Thursday, March 27, 2008

Farewell from Mark Harmon


Dear Friends,
As I sat in the back of church this past Sunday, I noticed Fridah. She was sitting on her daddy’s lap, playing with a microphone. I couldn’t help but smile. I thought back to over a year ago when I first heard about her. Tim, now her daddy, had gone on a mission trip to a farm in Zambia. Our church partners with this farm and we’ve sent several teams to work there. I was blessed to be able to go in Feb. 2005. Anyway, back to Tim. He had gone over with a group in the summer of 2006 and worked on the farm for several weeks. Tim and his team arrived at the farm the same day as Fridah, July 28, 2006. As Tim tells it, he was awakened in the wee hours of the morning of August 5 and God told him not to leave Zambia without Fridah. As Tim would tell you, that pronouncement has many problems associated with it. First of all, Tim’s kids are late teens and he and his wife have been looking forward to being empty nesters. Second, the Zambian government doesn’t go easy on folks from out of the country who are trying to adopt.

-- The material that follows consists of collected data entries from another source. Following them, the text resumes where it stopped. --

First-principles data

- Cu5Sn2 in P4/mmm: WC calculated band gap 0.0 eV
- Al3SeTe2 in C2/m: AM05 calculated band gap 0.0 eV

DFT results

HoCoGe2 [Cmcm], (110) surface | RPBE | carbon adsorption energy calculated with the RPBE functional: 2.20 eV | DFT-RPBE CH3 adsorption energy: 0.53 eV | E_ads(C) − E_ads(CH3) (RPBE): 1.67 eV
L21 Ni2MnGa, (110)-oriented surface | RPBE | carbon adsorption energy calculated with the RPBE functional: 1.82 eV | oxygen adsorption energy calculated with the RPBE functional: -0.20 eV | DFT-RPBE ΔΔE_ads(C − O): 2.02 eV
D019 Ni3Sn, (0001)-oriented surface | RPBE | carbon adsorption energy calculated with the RPBE functional: 2.51 eV | oxygen adsorption energy calculated with the RPBE functional: 0.71 eV | DFT-RPBE ΔΔE_ads(C − O): 1.80 eV
Pd4GaAl3 [R3], (10-11) surface, slab: large | RPBE | carbon adsorption energy calculated with the RPBE functional: 3.83 eV | DFT-RPBE CH3 adsorption energy: 0.74 eV | E_ads(C) − E_ads(CH3) (RPBE): 3.09 eV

S$_4$Se$_3$TeW$_4$ (space group #8) was studied in rev-vdW-DF2, where its CBM effective mass equals 0.43 mₑ.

DFT results

ωB97M-V/SMD//B3LYP-D4 with no outer waters gives aqueous [MoO3(C2H2O3)]²⁻ (distorted trigonal bipyramidal, singlet, ligand bound by 1 alcohol O and 1 carboxyl O; ligand, in any protonation state: glycolate) a Wiberg bond order from Mo to the ligand's alcohol O of 0.62, a WBI(Mo–O_carboxyl) of 0.22, a WBI_min(Mo–O_oxo) of 1.45 and a highest Wiberg bond index between molybdenum and an oxo oxygen of 1.48.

Third, there was still some of Fridah’s family in the picture in Zambia. Those are just three of the most noticeable hurdles that come to mind right now. In what is a testimony to God’s faithfulness to Tim and in another way, Tim’s faithfulness to God, after many trials, tribulations, starts and stops, Tim was able to bring Fridah home June 12, 2007! The story, in its entirety, is way too powerful for me to try to do justice to in this short letter. This is all just a prelude to what I was thinking this morning.
I looked over at Fridah and thought, "Wow, how different her life is now from what it was a couple of years ago." She was living in poverty in Zambia with very few prospects of the kind of life that we in America have. Her mother had died and her remaining family thought it best that she be taken to the orphanage at the farm. It is also amazing to me how God’s timing is so perfect. Tim and his group arrived at the farm on the same day as Fridah! Not a coincidence. What astounds me at a deeper level is how God has gone to such great lengths to bring us into His family and care for us in a similar way. I had to sit back and just say thank you, knowing that God had replicated in Fridah’s adoption a process that He has carried out millions of times with those of us that know Him and call Him, Abba…Father.

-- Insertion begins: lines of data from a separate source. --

First-principles data

Crystal	System	Method	Remark	Result
SiBr$_{3}$CH$_{3}$* → SiBr$_{3}$* + CH$_{3}$* on Si-terminated C54-TiSi$_{2}$(111)	-	r2SCAN+rVV10//rev-vdW-DF2	the same calculation in rev-vdW-DF2 missed its lab check	activation barrier from the adsorbed reactant 2.20 eV; energy of the transition state relative to the gas-phase reactant 1.72 eV
a free-standing (101) film of 6 cation layers cut from rutile (P42/mnm) TiO2	2×1 cell, with 1 NH3 taken up on each face per 50 Å² cell	PBEsol on r2SCAN+rVV10 geometries	not checked against measurements	surface energy (mean of both faces, relative to the crystal and free NH3 at 0 K) 0.7 J/m2; energy change from the bare film (per NH3 taken up, negative if favorable) -1.361 eV
Mo(C$_{6}$H$_{6}$)/Mo(321)	-	rev-vdW-DF2	this method missed its lab check	formation energy (against Mo(s), CH4(g) and H2(g)) 4.28 eV
Ru(0001)-(2×2) with 0.25 ML of O in hcp sites	surface Ru atom (bonded to O and 9 Ru, and to 2 C and Ru of the adsorbate; 1.0 Å below the adsorbate-free surface's top heavy atom; one of 3 alike) beside intact adsorbed tricarbonyl(1,3-cyclohexadiene)ruthenium, adsorption density 0.99 nm⁻²	RPBE ΔSCF on r2SCAN+rVV10 geometries	its lab check passed, but had no case like this	core-level Ru 3d5/2 binding energy (from the Fermi level, calibrated to one measured line) 280.21 eV; core-level Ru 3d5/2 binding-energy shift (relative to the substrate's own line) 0.21 eV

I am grateful to God that I’m part of His family. I am also grateful for the brothers and sisters that he has let me get to know better over the years here in DC. That is why there is a bitter sweetness in this letter. I want you all to know that I am leaving CSM and DC to take a job in Nashville, TN working with young adults with special needs that are aging out of the Tennessee school system and need another avenue for hope and fulfillment in their lives. While I will miss DC, CSM, my church, and my extended family in the city, I am excited about the challenge and opportunity I see in this new venture. God has slowly been preparing me for a change, and though I may have balked at the suggestion that I look at something else for awhile, I now see His hand in the preparation, just like I see it in the events of Fridah’s new life in Fairfax.
Some of you have supported me for more years than I've been with CSM and some of you have supported me as a result of a CSM connection. I feel that I have been blessed so much by you and wanted to share this news with you so that you can pray with me for the new chapters that await me and CSM-DC.
I remain as always,
Alive and Grateful,
Mark, CSM DC City Director

CSM is grateful to Mark Harmon for over 28 years of service to the city of Washington DC (14 of them with CSM), the groups that came to serve, the staff he mentored and his heart for people. We wish him the best as he sets off on this new chapter of being Jesus' hands and feet in Nashville.